Heaven Is A Place On Earth

One of the more interesting takes on GenX in the research comes in Virtual Faith: The Irreverent Spiritual Quest of Generation X by Tom Beaudoin. While some writers fretted over the lives of this generation, Beaudoin expressed concern for the afterlives of his fellow Xers.

"Many cultural critics look at GenX popular culture's deep immersion in sexuality and say, 'How far GenX has run from God!'" Beaudoin observed. "In contrast, I look at all the sexuality and think, 'How deeply GenX desires God!'" While Xers rejected organized religion, they did subscribe to what he termed a hodgepodge spirituality. Beaudoin ascribes much of this to his generation's rejection of the idealism and ideologies of the Boomers as well as the very public defrocking of the foremost religious figures of the 1980s, the televangelists. While churches seemed woefully clueless about how to impress or appeal to the younger set, pop culture served as a kind of "surrogate clergy" to a generation of latchkey kids who grew up having to depend mainly upon themselves (and their television babysitters) against a threatening outside world. As a result, Beaudoin noted, it is hardly surprising that his peers adopted "either playfully ironic or completely dismissive" stances on religion.
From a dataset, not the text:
11.07], "Si95": [0.83, 0.2, 9.73], "Si97": [8.79, 1.86, 5.51], "Si98": [4.6, 11.11, 2.82], "Si108": [3.4, 1.1, 5.37], "Pt110": [5.81, 10.64, 0.64]}}, {"charge": "−3", "unpaired_electrons": 1, "carriers": "on or beside the defect", "lowest_of_the_charges_tried_at_fermi_levels": "above 3.67 eV", "formation_energy_in_r2scan_ev": 12.78, "correction_included_in_hse06_ev": 0.6, "bonds_of_the_added_Pt": "N at 2.00, N at 2.05, N at 2.16, Hf at 2.58 Å", "atoms_with_most_spin": [{"atom": "Pt110", "spin": 0.48}, {"atom": "N36", "spin": 0.21, "from_the_added_atom_angstrom": 2.0, "bonds": "Si at 1.71, Pt at 2.05, Hf at 2.06 Å"}, {"atom": "N30", "spin": 0.14, "from_the_added_atom_angstrom": 2.2, "bonds": "Si at 1.67, Hf at 2.13, Pt at 2.16, Hf at 2.22 Å"}], "unpaired_electrons_tried_in_either_method": [1, 3], "starts": {"HSE06": 1, "r²SCAN": 29}, "largest_force_ev_per_angstrom": 0.013, "relaxed_positions_of_atoms_that_moved_over_0.15_angstrom": {"Hf3": [9.56, 10.25, 4.41], "Hf5": [0.4, 1.43, 3.37], "Hf7": [5.5, 2.83, 7.52], "Hf8": [8.96, 10.64, 7.51], "Hf10": [8.19, 7.65, 9.52], "Hf11": [2.64, 6.89, -0.16], "Hf14": [4.41, 0.09, 9.01], "Hf16": [6.03, 11.05, 6.1], "Hf20": [7.4, 8.9, 1.85], "N21": [7.14, 2.71, 9.07], "N24": [4.44, 9.84, 10.02], "N27": [10.35, 7.32, 10.17], "N28": [6.72, 11.41, 7.92], "N33": [6.93, 4.25, 7.02], "N34": [4.3, 9.92, 7.28], "N36": [6.09, 10.26, 2.67], "N37": [9.58, 1.03, 4.43], "N40": [1.59, 8.65, 6.79], "O44": [2.43, 1.45, 3.9], "O45": [8.61, 0.27, 9.78], "O46": [8.37, 9.26, 0.02], "O47": [3.99, 4.22, 7.79], "O49": [6.46, 3.65, 4.27], "O50": [6.25, 7.3, 2.75], "O51": [7.86, 10.26, 5.72], "O52": [8.34, 5.65, 8.88], "O57": [4.44, 2.28, 9.14], "O59": [2.38, 0.71, 9.45], "O63": [3.09, 2.73, 5.74], "O65": [4.55, 1.2, 6.7], "O67": [8.27, 8.05, 3.98], "O70": [9.83, 1.42, 1.51], "O71": [3.41, 3.18, 0.31], "O73": [0.23, 10.49, 8.58], "O74": [8.94, 10.14, 2.32], "O75": [4.48, 1.29, 2.2], "O76": [9.19, 8.8, 8.18], "O77": [7.13, 1.56, 5.83], "O80": [0.6, 3.32, 4.94], "O81": [4.62, 11.64, 4.45], "O82": [10.31, 10.4, 6.18], "O86": [0.43, 10.93, 11.03], "O89": [0.53, 10.79, 3.27], "Si95": [0.87, 0.23, 9.7], "Si97": [8.71, 1.89, 5.54], "Si98": [4.63, 11.13, 2.81], "Si105": [7.17, 0.98, 9.39], "Si108": [3.33, 1.11, 5.33], "Si109": [7.39, 4.39, 5.42], "Pt110": [5.67, 10.4, 0.67]}}]}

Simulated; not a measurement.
{"material": "amorphous SiO₂/largely crystalline HfO₂ with an oxide layer of 75% Sr and 25% B", "family": "dipole layers between amorphous silica and largely crystalline hafnia", "design": {"dopant": "B", "codopant": "Sr", "share": 75}, "added_cations_1e14_per_cm2": {"B": 1.81, "Sr": 5.44}, "method": "Learned potentials made this structure. NEP89 quenched the two films, and PET-MAD relaxed them, and then, with every mass set to 25 u, melted the middle of the stack at 5000 K, held it at 3200 K for 4.5 ps, cooled it to 1400 K in 9 ps and then to 100 K, and relaxed it. r²SCAN at 500 eV (PAW, Γ point, dipole correction) then relaxed it for up to 12 steps, towards 0.12 eV/Å. Atoms tagged 0 stayed where the potentials put them, and those tagged 2 moved as one body. The undoped stacks' and crystalline oxides' values were calculated beforehand in the DFT code, with the same PAW files. A threshold shift is the vacuum step of a blank, which is the same stack with a layer of HfO₂, less this stack's.", "check_against_measurements": "This method missed its check: for six elements, differences between mean shifts were 0.32 V off, where 0.25 was allowed and predicting no change gives 0.44. That supports a large change's direction, and not its size. The other quantities are unchecked. No measured shift was compared for B. Measured with Sr alone, in other stacks: the most negative of five caps of unknown dose (Kirsch et al., Applied Physics Letters, 2008), whose shifts were 0.25 to 0.6 V in size (Sivasubramani et al., VLSI Symposium 2007).", "limits": "There is no silicon channel, gate metal or fixed charge, and the layer was put at the interface by hand. The potentials have no explicit long-range electrostatics. PET-MAD's energies favour large dipoles more than r²SCAN's do, so it probably exaggerates differences between layers. The slab's free faces can set its gap. The melt's height is fixed by an assumed volume for each oxide, which the added thickness mostly repeats.", "note": "This is one small glass. Its step scatters from glass to glass by 0.6 to 1.2 V, depending on the layer, so only the mean of many is a prediction. A state's shares are as the DFT code divides it among the atoms, and another division would give other shares.", "zero_of_the_shifts": "The blank only adds HfO₂ to HfO₂, which should shift nothing, yet its vacuum step lies 0.26 ± 0.05 V from that of the stack with no layer, for an unknown cause. So the zero of these shifts is unsure by about that much, and those from the blank were mostly more negative than the measured ones.", "threshold_shift_of_all_cells_V": {"mean": -0.932, "standard_error": 0.089, "cells": 127, "mean_from_the_stack_with_no_layer": -0.661}, "r2SCAN": {"vacuum_step_hafnia_less_silica_eV": -1.82, "slab_gap_eV": 3.628, "highest_filled_state_shares": {"O": 0.95, "Si": 0.03, "Hf": 0.0, "Sr": 0.01, "B": 0.0}, "lowest_empty_state_shares": {"O": 0.39, "Si": 0.0, "Hf": 0.61, "Sr": 0.0, "B": 0.0}, "threshold_shift_V": -0.565, "largest_force_left_eV_per_angstrom": 0.382, "dopants": {"B": {"effective_coordination_number": 2.96, "oxygen_bond_angstrom": 1.374, "share_of_its_oxygens_on_Si": 0.4, "share_of_its_oxygens_on_Hf": 0.4}, "Sr": {"effective_coordination_number": 5.2, "oxygen_bond_angstrom": 2.537, "share_of_its_oxygens_on_Si": 0.77, "share_of_its_oxygens_on_Hf": 0.27}}, "Si_O_Si_bridges": 41, "oxygens_on_one_Si": 14, "O_O_bonds": 0}, "structure_from_the_learned_potentials": {"cell_angstrom": [10.5, 10.5, 29.0], "elements": "O Si Si Si O O O Si O O O Si Si O Si O Si Si Si O Si O O Si O O O Si Si O O O O O Si O O Si O O Si O O O O Si O O Si O O O O Si O Si O O O Si Si O O Si O O O O O O O O Hf O O Hf O O O O Hf O O Hf Hf O Hf O O O Hf O Hf O O O O O Hf O Hf O O O Hf O O Hf O O Hf Hf O O Hf O O O O Hf Hf O O O O Hf O Hf O O Hf O O O Hf O O O Hf O Hf O O Hf O O Sr Sr O O O O B O Sr Sr O Sr Sr B O", "tags": "11100011111001000110111001011001110001011000001100101011000001110010000121212211121221122211111221212111221211112122221122111122221211222222112111111111111111111", "positions_angstrom": [[1.039, 5.515, 12.04], [7.295, 5.584, 11.675], [6.448, 7.309, 9.169], [1.159, 3.825, 5.966], [6.919, 7.622, 5.982], [6.469, 1.469, 6.204], [10.11, 4.68, 10.056], [10.222, 5.869, 11.242], [0.662, 10.1, 10.857], [5.666, 1.899, 12.633], [2.984, 8.579, 10.787], [8.874, 3.632, 6.292], [10.361, 4.846, 8.467], [6.602, 6.508, 12.803], [3.841, 4.795, 5.77], [1.033, 4.197, 7.553], [7.846, 0.888, 6.881], [8.454, 0.882, 9.924], [4.196, 9.337, 10.095], [4.77, 3.497, 5.371], [7.155, 2.566, 12.211], [9.916, 1.59, 9.809], [4.793, 7.587, 14.278], [8.081, 8.376, 6.866], [1.217, 0.791, 8.203], [10.078, 7.524, 10.981], [1.856, 8.238, 7.384], [5.509, 8.938, 14.888], [0.945, 0.986, 9.853], [8.982, 2.022, 6.585], [10.392, 9.069, 8.836], [6.724, 4.089, 11.765], [5.416, 8.256, 9.951], [7.525, 1.843, 10.799], [2.26, 1.358, 7.1], [3.602, 4.779, 7.369], [3.718, 9.927, 8.594], [10.01, 9.04, 10.395], [2.317, 4.683, 5.178], [8.875, 5.548, 12.131], [5.15, 6.205, 13.52], [7.567, 8.204, 8.425], [1.594, 2.268, 5.952], [10.159, 4.002, 5.34], [4.715, 6.122, 5.449], [6.066, 3.047, 6.254], [7.105, 6.244, 10.198], [8.635, 9.868, 10.546], [0.318, 7.854, 7.859], [0.245, 6.421, 8.633], [2.073, 1.664, 10.725], [8.157, 9.908, 6.325], [0.812, 10.452, 14.407], [4.162, 3.597, 8.312], [4.06, 5.616, 12.545], [5.731, 0.223, 12.546], [7.372, 3.883, 5.73], [3.384, 2.216, 7.913], [7.768, 0.681, 8.466], [3.17, 9.232, 7.217], [5.41, 7.195, 6.458], [3.944, 4.056, 9.819], [8.281, 2.536, 13.347], [1.337, 1.387, 14.943], [5.585, 6.609, 7.973], [2.811, 0.039, 6.324], [4.763, 10.438, 11.205], [9.612, 7.793, 6.739], [8.996, 4.578, 7.614], [4.389, 8.449, 6.526], [5.712, 3.369, 7.826], [4.882, 10.11, 13.848], [4.102, 0.047, 23.393], [4.622, 10.229, 19.035], [5.574, 0.048, 22.009], [2.839, 0.251, 19.673], [2.809, 8.804, 23.766], [8.094, 7.046, 21.814], [3.958, 2.106, 19.376], [1.902, 8.799, 20.064], [0.177, 1.823, 18.064], [8.098, 3.547, 21.815], [6.918, 5.407, 20.169], [4.102, 3.547, 23.396], [6.686, 5.3, 22.3], [1.606, 0.066, 18.148], [0.066, 5.287, 17.814], [5.569, 7.048, 22.006], [0.003, 1.797, 23.817], [0.002, 8.798, 23.819], [5.68, 1.638, 18.442], [9.353, 5.34, 19.529], [8.24, 3.536, 19.612], [6.914, 1.703, 20.17], [1.547, 5.301, 20.22], [2.849, 0.048, 21.808], [5.25, 8.796, 23.822], [9.58, 8.795, 20.017], [9.354, 3.547, 23.397], [5.598, 5.118, 14.688], [1.436, 5.302, 22.294], [1.537, 1.827, 20.143], [9.638, 10.429, 17.999], [7.115, 8.828, 15.065], [1.439, 1.799, 22.293], [0.318, 7.05, 22.004], [9.398, 3.453, 17.916], [6.689, 1.797, 22.302], [4.517, 7.365, 18.838], [9.395, 1.789, 19.747], [5.764, 8.842, 18.163], [8.31, 7.104, 19.614], [5.574, 3.548, 22.009], [6.578, 3.549, 18.389], [1.438, 8.8, 22.292], [0.323, 0.049, 22.003], [0.001, 5.299, 23.819], [5.247, 5.299, 23.822], [9.503, 7.364, 17.878], [2.601, 3.585, 19.695], [9.352, 7.048, 23.396], [8.1, 0.041, 21.816], [6.912, 6.977, 17.986], [6.978, 8.771, 20.044], [4.948, 1.789, 16.621], [8.325, 0.036, 19.65], [2.847, 3.55, 21.812], [9.357, 0.045, 23.395], [8.06, 5.3, 23.77], [8.063, 1.8, 23.771], [0.362, 8.822, 18.487], [2.807, 5.304, 23.765], [3.99, 5.061, 19.647], [6.99, 0.079, 18.065], [6.688, 8.798, 22.299], [2.842, 7.057, 21.81], [0.322, 3.55, 22.004], [2.81, 1.8, 23.765], [4.099, 7.049, 23.394], [5.251, 1.797, 23.822], [2.779, 6.87, 19.677], [1.453, 3.634, 18.05], [8.06, 8.797, 23.772], [5.602, 5.44, 18.562], [7.215, 10.292, 12.687], [2.828, 1.345, 15.682], [7.977, 6.7, 15.759], [2.975, 6.209, 10.528], [4.778, 4.866, 16.852], [0.192, 1.907, 16.015], [4.943, 9.079, 16.399], [1.522, 2.401, 13.692], [3.916, 2.152, 15.824], [10.015, 5.382, 15.974], [3.417, 3.211, 12.111], [8.705, 0.25, 14.447], [1.497, 6.984, 18.14], [2.366, 10.199, 12.554], [10.257, 3.995, 13.929], [4.796, 4.432, 15.581], [4.027, 3.369, 15.128]]}, "structure_after_r2SCAN": {"cell_angstrom": [10.5, 10.5, 29.0], "elements": "O Si Si Si O O O Si O O O Si Si O Si O Si Si Si O Si O O Si O O O Si Si O O O O O Si O O Si O O Si O O O O Si O O Si O O O O Si O Si O O O Si Si O O Si O O O O O O O O Hf O O Hf O O O O Hf O O Hf Hf O Hf O O O Hf O Hf O O O O O Hf O Hf O O O Hf O O Hf O O Hf Hf O O Hf O O O O Hf Hf O O O O Hf O Hf O O Hf O O O Hf O O O Hf O Hf O O Hf O O Sr Sr O O O O B O Sr Sr O Sr Sr B O", "tags": "11100011111001000110111001011001110001011000001100101011000001110010000121212211121221122211111221212111221211112122221122111122221211222222112111111111111111111", "positions_angstrom": [[1.085, 5.56, 11.92], [7.288, 5.645, 11.681], [6.419, 7.35, 9.166], [1.159, 3.825, 5.966], [6.919, 7.622, 5.982], [6.469, 1.469, 6.204], [10.052, 4.686, 10.047], [10.222, 5.902, 11.202], [0.595, 10.123, 10.838], [5.564, 2.019, 12.521], [2.951, 8.66, 10.828], [8.874, 3.632, 6.292], [10.361, 4.846, 8.467], [6.585, 6.481, 12.9], [3.841, 4.795, 5.77], [1.033, 4.197, 7.553], [7.846, 0.888, 6.881], [8.427, 0.894, 9.927], [4.158, 9.382, 10.096], [4.77, 3.497, 5.371], [7.057, 2.65, 12.156], [9.886, 1.601, 9.796], [4.594, 7.854, 13.796], [8.081, 8.376, 6.866], [1.217, 0.791, 8.203], [10.033, 7.551, 10.968], [1.856, 8.238, 7.384], [4.87, 9.19, 14.691], [0.911, 0.987, 9.831], [8.982, 2.022, 6.585], [10.392, 9.069, 8.836], [6.718, 4.162, 11.656], [5.334, 8.242, 9.932], [7.5, 1.832, 10.823], [2.26, 1.358, 7.1], [3.602, 4.779, 7.369], [3.718, 9.927, 8.594], [9.957, 9.059, 10.383], [2.317, 4.683, 5.178], [8.869, 5.615, 12.119], [4.982, 6.36, 13.324], [7.567, 8.204, 8.425], [1.594, 2.268, 5.952], [10.159, 4.002, 5.34], [4.715, 6.122, 5.449], [6.066, 3.047, 6.254], [7.094, 6.349, 10.24], [8.577, 9.876, 10.563], [0.318, 7.854, 7.859], [0.245, 6.421, 8.633], [2.057, 1.644, 10.681], [8.157, 9.908, 6.325], [0.423, 10.49, 14.443], [4.162, 3.597, 8.312], [4.08, 5.7, 12.241], [5.571, 0.36, 12.465], [7.372, 3.883, 5.73], [3.384, 2.216, 7.913], [7.768, 0.681, 8.466], [3.17, 9.232, 7.217], [5.41, 7.195, 6.458], [3.908, 4.083, 9.797], [8.091, 2.625, 13.37], [0.936, 1.481, 14.754], [5.585, 6.609, 7.973], [2.811, 0.039, 6.324], [4.804, 10.539, 11.046], [9.612, 7.793, 6.739], [8.996, 4.578, 7.614], [4.389, 8.449, 6.526], [5.712, 3.369, 7.826], [4.467, 10.406, 13.646], [3.477, 0.426, 22.88], [4.064, 10.582, 18.439], [4.95, 0.427, 21.496], [2.314, 0.612, 19.158], [2.185, 9.184, 23.253], [7.47, 7.426, 21.301], [3.375, 2.466, 18.825], [1.322, 9.179, 19.574], [-0.354, 2.204, 17.752], [7.473, 3.926, 21.302], [6.31, 5.766, 19.686], [3.478, 3.927, 22.883], [6.062, 5.68, 21.787], [1.028, 0.435, 17.702], [-0.425, 5.668, 17.478], [4.945, 7.428, 21.493], [-0.622, 2.176, 23.304], [-0.622, 9.178, 23.306], [5.119, 1.987, 17.947], [8.747, 5.716, 19.091], [7.631, 3.91, 19.121], [6.307, 2.082, 19.667], [0.952, 5.69, 19.676], [2.224, 0.428, 21.295], [4.625, 9.176, 23.309], [8.998, 9.18, 19.527], [8.729, 3.926, 22.884], [5.117, 5.458, 14.699], [0.811, 5.681, 21.782], [0.963, 2.224, 19.618], [9.053, 10.817, 17.495], [6.332, 9.169, 15.458], [0.815, 2.179, 21.78], [-0.306, 7.43, 21.491], [8.854, 3.802, 17.501], [6.065, 2.177, 21.789], [3.977, 7.735, 18.337], [8.79, 2.135, 19.332], [5.238, 9.178, 17.488], [7.702, 7.479, 19.123], [4.949, 3.928, 21.496], [5.998, 3.935, 17.884], [0.814, 9.179, 21.779], [-0.302, 0.429, 21.49], [-0.624, 5.678, 23.306], [4.623, 5.678, 23.309], [8.924, 7.743, 17.417], [2.091, 3.987, 19.191], [8.727, 7.428, 22.883], [7.476, 0.421, 21.303], [6.334, 7.263, 17.492], [6.375, 9.136, 19.511], [4.642, 2.101, 16.044], [7.726, 0.385, 19.156], [2.222, 3.929, 21.299], [8.732, 0.425, 22.882], [7.436, 5.68, 23.257], [7.438, 2.179, 23.258], [-0.204, 9.201, 17.998], [2.182, 5.683, 23.252], [3.445, 5.484, 19.313], [6.431, 0.454, 17.565], [6.063, 9.178, 21.786], [2.218, 7.437, 21.297], [-0.303, 3.93, 21.491], [2.186, 2.18, 23.252], [3.474, 7.429, 22.881], [4.626, 2.177, 23.309], [2.238, 7.277, 19.183], [0.911, 4.013, 17.59], [7.436, 9.177, 23.259], [4.987, 5.811, 18.103], [6.964, 10.265, 12.878], [2.417, 1.593, 15.506], [7.579, 6.984, 15.331], [2.979, 6.309, 10.262], [3.819, 5.043, 16.614], [-0.23, 2.2, 15.682], [3.892, 9.238, 15.967], [1.174, 2.332, 13.402], [3.487, 2.422, 15.416], [9.595, 5.719, 15.63], [3.128, 3.344, 12.008], [8.277, 0.542, 14.75], [0.944, 7.387, 17.662], [2.144, 10.242, 12.599], [10.039, 4.068, 13.872], [4.134, 4.712, 15.353], [3.488, 3.649, 14.71]]}, "run_times": ["melt and quench of 2 cells with the learned potential PET-MAD, 64 runs (161 atoms): 2,542 to 6,473 s each on 4 vCPUs (AMD EPYC, Intel Xeon).", "r²SCAN relaxation, 127 runs (161 atoms): 115 to 875 s each on 16 vCPUs (AMD EPYC, Intel Xeon).", "HSE06 single point, 4 runs (161 atoms): 391 to 465 s each on 16 vCPUs (AMD EPYC)."]}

While surveys in the early 1990s found only half of Xers considered themselves religious, Beaudoin saw a riddle in how much popular culture was filled with religious imagery and meaning. The success of TV shows, movies and records with religious themes or subthemes showed that Generation X did not despise religion, but it seemed to reinforce the notion that they gravitated toward spiritual manifestations that did not demand too much from them. Gen Xers appeared perfectly comfortable sporting fragments of religious meanings — crucifix tattoos, a Notre Dame sweatshirt, or jewelry bearing religious symbols — as long as they were not required to make the full journey and commit to anything, he wrote.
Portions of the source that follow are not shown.